Manager
Manager service provides a barebones gRPC API and Service interface implementation for the development of the manager service.
Configuration
The service is configured using the environment variables from the following table. Note that any unset variables will be replaced with their default values.
Variable |
Description |
Default |
MANAGER_LOG_LEVEL |
Log level for manager service (debug, info, warn, error) |
info |
MANAGER_GRPC_HOST |
Manager service gRPC host |
|
MANAGER_GRPC_PORT |
Manager service gRPC port |
7001 |
MANAGER_GRPC_SERVER_CERT |
Path to server certificate in pem format |
|
MANAGER_GRPC_SERVER_KEY |
Path to server key in pem format |
|
MANAGER_GRPC_SERVER_CA_CERTS |
Path to gRPC server CA certificate |
|
MANAGER_GRPC_CLIENT_CA_CERTS |
Path to gRPC client CA certificate |
|
COCOS_JAEGER_URL |
Jaeger server URL |
http://localhost:14268/api/traces |
MANAGER_INSTANCE_ID |
Manager service instance ID |
|
Setup
git clone https://github.com/ultravioletrs/cocos
cd cocos
NB: all relative paths in this document are relative to cocos
repository directory.
QEMU-KVM
QEMU-KVM is a virtualization platform that allows you to run multiple operating systems on the same physical machine. It is a combination of two technologies: QEMU and KVM.
- QEMU is an emulator that can run a variety of operating systems, including Linux, Windows, and macOS.
- KVM is a Linux kernel module that allows QEMU to run virtual machines.

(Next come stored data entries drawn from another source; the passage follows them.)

## quartz (SiO2) (space group P3221, No. 154), H–H defect pair (H_i–H_i), net spin 1 μB at charge -1 and 0 μB at charge -2
HISS results
remark: one charge is never the lowest (negative U); the pair isn't bound at some charges
configuration coordinate displacement ΔQ for the -1/-2 transition: 4.97 amu^½ Å
largest single-atom relaxation between charge states -1 and -2: 0.86 Å

## amorphous InGaZnO4 (cooled at 270 K/ps), Ga atom (bonded to 5 O at 1.89 to 1.99 Å), defect-free, quenched sample 6
r²SCAN results
remark: such values missed their lab check; a learned potential made the glass; the sign means little, as η is near 1
C_Q (e²qQ/h) of ⁷¹Ga: -11.1 MHz
electric field gradient asymmetry parameter: 0.99

## free-standing (001) slab of antipolar orthorhombic (Pbca) Hf0.5Zr0.5O2 with 2 cation layers, indexed on a 10.0 × 5.2 × 5.1 Å cell, Hf and Zr in alternate planes, bare
r2SCAN on r2SCAN+rVV10 geometries results
remark: not checked against measurements
energy of the uncleaved crystal above the bulk monoclinic phase (space group P21/c): 41.3 meV per cation

## NiSi2, close-packed ledge of type A, with a fourfold microfacet, on (111)-oriented surfaces, fluorite structure, unreconstructed, terrace ending in a whole Si-Ni-Si layer, one layer high, from the vicinal (113) surface with terraces 5.5 Å wide, lowest-energy edge termination in PBEsol at midway chemical potentials, whose least coordinated atom is Si with 5 neighbours, stoichiometric, for the Si atom with 5 neighbours within 2.80 Å
GGA-PBEsol results
z − z_bulk (z along the outward normal of the vicinal surface): -0.11 Å
mean signed deviation of bond lengths from their bulk values: -1.9 %

## H-covered Si(001)-2×1, reaction H* + H* → H2(g) (recombinative desorption) at facing atoms of two dimer rows (Si-H and Ge-H), 2.36 nm² cell
HSE06-D3(BJ)//r2SCAN+rVV10 results
remark: not checked against measurements
reaction energy to the separated products: 2.09 eV

## W(NtBu)2(NMe2)2 adsorbed on fluorinated α-Al2O3(0001), with 15.3 bridging F per nm², coverage 0.73 per nm², intact
r2SCAN+rVV10 results
adsorption-induced deformation energy of the surface: 0.00 eV
ΔE_def of the adsorbate: 0.01 eV
interaction energy of the strained adsorbate and surface in the distortion/interaction analysis: -0.69 eV
E_ads,nl (nonlocal dispersion part of the adsorption energy): -0.61 eV

## amorphous TiO2 surface bearing 4.1 OH groups per nm², reaction O-H* + MoCl5 → O-MoCl4* + HCl at a full inhibitor layer of ethanol (bound by EtOH + OH* → C2H5O* + H2O; 4.1 per nm²), less one molecule per cell,, 1.46 nm² cell
HSE06-D3(BJ)//r2SCAN+rVV10 results
remark: not checked against measurements; one patch of a glass that a learned potential made; other bonds change too
ΔE_r for non-interacting reactants going to non-interacting products: -0.19 eV

## RuTi (space group Pm-3m, No. 221), Ru vacancy migration, self-diffusion, rich limits set by the pure elements or spontaneous vacancies, ignoring other compounds
RPBE on r2SCAN geometries results
remark: the same calculation in r2SCAN missed its lab check; an upper bound; diffusion in real samples may be far faster
diffusion activation energy at the equilibrium vacancy concentration under Ru-rich conditions: 6.46 eV
diffusion activation energy at the equilibrium vacancy concentration under Ti-rich conditions: 4.98 eV

## clean (110) surface of tungsten, tetrakis(ethylmethylamido)hafnium adsorbed on a full inhibitor layer of (dimethylamino)trimethylsilane (bound by SiMe3(NMe2) → SiC5H14N* + ½ H2; 2.0 per nm²), less one molecule per cell,, 1.48 nm² cell
transition-state theory on optB88-vdW//r2SCAN+rVV10 results
remark: not checked against measurements; with estimated vibrations
Arrhenius activation energy for molecular desorption (250 °C): 1.98 eV
common logarithm of k_des in s⁻¹ for the molecularly adsorbed species leaving intact at 150 °C: 0.5
common logarithm of k_des in s⁻¹ for the molecularly adsorbed species leaving intact at 250 °C: 5.0
common logarithm of k_des in s⁻¹ for the molecularly adsorbed species leaving intact at 350 °C: 8.1

## SiH(NMe2)3 adsorbed on fluorinated wurtzite ZnO(10-10), with 11.9 F per nm², coverage 0.75 per nm², intact
r2SCAN+rVV10 results
remark: not checked against measurements; the surface is metastable, as it has a lower form; a bond of the surface opens
adsorption energy (negative if bound): -1.60 eV

## reaction MoCpN(CO)2* → MoCpN(CO)* + CO* on Mo(110)
harmonic transition-state theory on rev-vdW-DF2 results
remark: this method missed its lab check on barriers
log10 k_f(200 °C) in s⁻¹: 2.3
log10 k_f(300 °C) in s⁻¹: 4.2
log10 k_f(400 °C) in s⁻¹: 5.6
log10 of the reverse rate coefficient in s⁻¹ per surface site at 300 °C, for unit coverages of the reacting species: 7.8

## 2H-AlN, O–vacancy defect pair (O_N–V_N), in its lowest form at each charge
HSE results
remark: not checked against measurements
minimum principal component of the elastic dipole tensor for q = 0 (positive = expansive): -6.5 eV
intermediate eigenvalue of the elastic dipole tensor in charge state 0 (positive for lattice expansion): -3.8 eV
elastic dipole tensor, max. principal value (q = 0, > 0 for expansion): 9.2 eV

## (-111) face of bare monoclinic ZrO2, ordered monolayer of the alcohol C12H26O (R-OH → RO* + H*, R = dodecyl, H* on a surface anion), 2.25 molecules per nm², 1 per cell
r2SCAN+rVV10 on rev-vdW-DF2 geometries results
remark: not checked against measurements
energy change per molecule on reaction of the gas with the uncoated surface (negative if energy is released): -2.48 eV

## freestanding 2H-MoS2 (monolayer, 2% biaxial tensile strain) with one adsorbed Au atom
HSE results
q at E_F = E_VBM + E_g/2: 0.00 e
most positive stable charge state: 1 e
lowest stable charge state: 0.00 e

## gas-phase dissociative electron attachment e⁻ + ZnMe(NEt2) → Zn(NEt2) + CH3⁻
PBE0-D3(BJ)//ωB97X-D3(BJ) results
remark: not checked against measurements
thermodynamic threshold (T = 0 K): 3.26 eV

## amorphous In-Ga-Zn oxide (In:Ga:Zn = 2:3:1), Ga atom (neighbours O at 1.84, 1.86, 1.94 and 1.96 Å; nearest metal In at 2.99 Å; 2.01 Å from the defect) at an O vacancy (charge +1; the missing O was bonded to 1 In and 2 Ga; nearest metals Ga at 1.8 Å, Ga at 2.0 Å, In at 2.3 Å, Ga at 3.4 Å and Zn at 3.6 Å)
r²SCAN results
remark: a learned potential made the glass; this form is never the stable one in HSE06
s-orbital spin population in the atom's PAW sphere: 0.010 electrons
spin-up minus spin-down p occupancy of the atom's PAW sphere: 0.016 electrons
on-site d spin population (PAW sphere): 0.008 electrons

## β-Si3N4(0001) surface with 6.0 NH2 and 6.0 NH groups per nm², surface N atom (bonded to 2 Si, and to Hf of the adsorbate; 1.4 Å below the adsorbate-free surface's top heavy atom) beside the adsorbed product of the step N-H* + HfCl4 → N-HfCl3* + HCl, coverage 0.67 per nm²
r2SCAN+rVV10 results
remark: the product may have lower forms
min. N-Si bond distance: 1.70 Å
maximum N–Si bond length: 1.71 Å
surface–adsorbate N–Hf bond length: 2.10 Å

## gaseous SiH2F, name: fluorosilyl radical
ωB97M-V without VV10//ωB97X-D3(BJ) results
dipole moment: 1.23 D

## gas-phase reaction Al(CH3)ClI → Al(CH3)I + Cl
a collision-limit estimate on ωB97M-V//PBE0-D3(BJ) with Lindemann falloff results
remark: not checked against measurements
log k upper limit (base 10, k in s⁻¹) at 300 °C and 100 Pa N2: -29.0

## freestanding HfO2 membrane with (001) faces and 6 cation layers, derived from the polar oIII polymorph (Pca2_1), polar axis c, with 2 × (O added as a peroxide) on each face per 26 Å² cell, faces named by its polarization as cut
r2SCAN+rVV10 results
remark: not checked against measurements; the film left that phase as it relaxed, and what it became depends on the search
mean bond length of peroxide O bound to 2 cations (at the polarization's negative face): 2.13 Å
mean Bader charge of peroxide O bound to 2 cations (at the polarization's negative face): -0.69 e

## gas-phase oxidative addition MoCp(CO)(NO) + HI → MoHCpI(CO)(NO)
ωB97X-D3(BJ) results
internuclear distance of the reacting I–H bond in the second reactant: 1.61 Å
Mayer bond order (MBO) of the reactive I–H bond in the second reactant: 0.99
Hirshfeld charge on I in the second reactant: -0.06 e

## the gas-phase dissociative ionization e⁻ + 1-C4F8 → CF3CF2CFCF + F⁺ + 2 e⁻, parent molecule: octafluoro-1-butene
r2SCAN-D4//ωB97X-D3(BJ) results
thermodynamic threshold (T = 0 K): 22.83 eV

## an isolated pair of neutral Ne and S atoms, lowest electronic state found, spin-unrestricted
scalar-relativistic r2SCAN results
⟨S²⟩ at 0.1 Å: 2.00
⟨S²⟩ at 0.125 Å: 2.00
⟨S²⟩ at 0.15 Å: 2.00
⟨S²⟩ at 0.2 Å: 2.00
⟨S²⟩ at 0.25 Å: 2.00
⟨S²⟩ at 0.3 Å: 2.00

## HF attack on the [BF2(OH)-OH]⁻ ion in water with cleavage of its B-O bond, 3 further explicit waters, etchant at 1 mol/L, dissociative path
r2SCAN-D4/SMD//B3LYP-D4 results
remark: this method missed its lab check; rough, as its top isn't a saddle
Gibbs free energy barrier at 25 °C (largest rise from the reactants or any preceding minimum): 55.4 kJ/mol
log10 of the Eyring rate constant per bond (s⁻¹) at 25 °C and 1 M etchant: 3.1

## diamond cubic Si (space group Fd-3m, No. 227), Ge–Zn defect pair (Ge_Si–Zn_Si), charge -1, spin 1/2, about Cs symmetry, nucleus: Ge with 3 Si at 2.38 to 2.39 Å and 1 Zn at 2.55 Å, part of the defect and with the most spin
DD-PBE0 on HSE06 geometries results
remark: sensitive to the k-mesh
atomic spin population (Voronoi partitioning): 0.264 electrons

## single adatom of Mo on Ru(0001) with one quarter of its top-layer sites taken by Sb
GGA-PBEsol results
remark: the same calculation in r2SCAN+rVV10 missed its lab check on metal adatoms; the added element's arrangement is assumed
adsorption energy referenced to the isolated gas-phase atom (negative if bound): -5.287 eV

## Pt5AgSi (space group P4/mmm)
r²SCAN results
remark: not checked against measurements
contribution of open sheets to the total Fermi surface area: 67 %
closed electron pockets, proportion of FS area: 24 %
contribution of closed hole sheets to the total Fermi surface area: 7 %

## (0001)-oriented hexagonal La2O3 with a hydroxylated surface carrying 10.0 OH sites per nm², N atom (in C6H16HfN2; bonded to 2 C and Hf; one of 2 alike) of the adsorbed product of the step O-H* + O-Hf(NEtMe)3* → (O)2Hf(NEtMe)2* + HNEtMe (earlier: Hf(NEtMe)4 binds at O-H and loses NEtMe as HNEtMe), coverage 0.83 per nm²
HSE06 ΔSCF on r2SCAN+rVV10 geometries results
remark: not checked against measurements; one of several forms of this termination; the surface is metastable, as it has a lower form; the product may have lower forms; a little less sure, as it converged slowly
change in N 1s binding energy from its value for N bonded to 2 C and one Hf in tetrakis(ethylmethylamido)hafnium(IV) vapour: -1.81 eV

## w-Ga0.75Sc0.25N:Gd with Gd at 8.33% of cation sites, stress-free, one quasi-random Ga32Sc12Gd4N48 cell, uniform polarization reversal through the layered hexagonal structure
r2SCAN+rVV10 results
spontaneous polarisation along c, taken as half the switched charge: 113.3 μC/cm2
average anion displacement relative to the cations: 1.174 Å
effective charge of an anion over its travel: -3.01 e

## gas-phase ion-pair formation e⁻ + BH3(OMe2) → BH2(OMe2)⁺ + H⁻ + e⁻
CCSD(T)//ωB97X-D3(BJ) results
remark: not checked against measurements
thermodynamic threshold (T = 0 K): 8.59 eV

## amorphous indium gallium oxide with an atomic In:Ga ratio of 2:1, O atom (neighbours Ga at 2.02 Å (which has 5 O), In at 2.05 Å (4 O), In at 2.10 Å (5 O); 2.67 Å from the defect) at an O vacancy (charge +1; the missing O was bonded to 4 In; nearest metals In at 1.9 Å, In at 2.1 Å, In at 2.3 Å, In at 2.5 Å and Ga at 3.4 Å)
r²SCAN results
remark: a learned potential made the glass; it may ionize in a larger cell; this form is never the stable one in HSE06
s-orbital spin population in the atom's PAW sphere: 0.006 electrons
spin-up minus spin-down p occupancy of the atom's PAW sphere: 0.066 electrons

## SiC (space group F-43m, No. 216), intrinsic-type stacking fault on the (111) plane, under 3% tensile strain along the plane's normal, counting the work against that constant stress
LDA on r2SCAN geometries results
electron potential-energy step across the fault, towards the cation face: 0.180 eV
Simulation summary

We ran DFT (r2SCAN) on Hf2Fe5SiB2 (P4/mbm, tetragonal) and found that its magnetization is 0.26 T and its Fermi-level spin polarization is -48 %.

To install QEMU-KVM on a Debian based machine, run
sudo apt update
sudo apt install qemu-kvm
Create img
directory in cmd/manager
. Create tmp
directory in cmd/manager
.
Add Vsock
The necessary kernel modules must be loaded on the hypervisor. To check if vhost_vsock
is loaded run:
lsmod | grep vhost_vsock
If vhost_vsock
is not loaded run the following commands:
sudo modprobe vhost_vsock
ls -l /dev/vhost-vsock
# crw-rw-rw- 1 root kvm 10, 241 Jan 16 12:05 /dev/vhost-vsock
ls -l /dev/vsock
# crw-rw-rw- 1 root root 10, 121 Jan 16 12:05 /dev/vsock
Prepare Cocos HAL
Cocos HAL for Linux is framework for building custom in-enclave Linux distribution. Use the instructions in Readme.
Once the image is built copy the kernel and rootfs image to cmd/manager/img
from buildroot/output/images/bzImage
and buildroot/output/images/rootfs.cpio.gz
respectively.
Test VM creation
cd cmd/manager
sudo find / -name OVMF_CODE.fd
# => /usr/share/OVMF/OVMF_CODE.fd
OVMF_CODE=/usr/share/OVMF/OVMF_CODE.fd
sudo find / -name OVMF_VARS.fd
# => /usr/share/OVMF/OVMF_VARS.fd
OVMF_VARS=/usr/share/OVMF/OVMF_VARS.fd
KERNEL="img/bzImage"
INITRD="img/rootfs.cpio.gz"
qemu-system-x86_64 \
-enable-kvm \
-cpu EPYC-v4 \
-machine q35 \
-smp 4 \
-m 2048M,slots=5,maxmem=10240M \
-no-reboot \
-drive if=pflash,format=raw,unit=0,file=$OVMF_CODE,readonly=on \
-netdev user,id=vmnic,hostfwd=tcp::7020-:7002 \
-device virtio-net-pci,disable-legacy=on,iommu_platform=true,netdev=vmnic,romfile= \
-device vhost-vsock-pci,id=vhost-vsock-pci0,guest-cid=3 -vnc :0 \
-kernel $KERNEL \
-append "earlyprintk=serial console=ttyS0" \
-initrd $INITRD \
-nographic \
-monitor pty \
-monitor unix:monitor,server,nowait
Once the VM is booted press enter and on the login use username root
.
Build and run Agent
Agent is started automatically in the VM.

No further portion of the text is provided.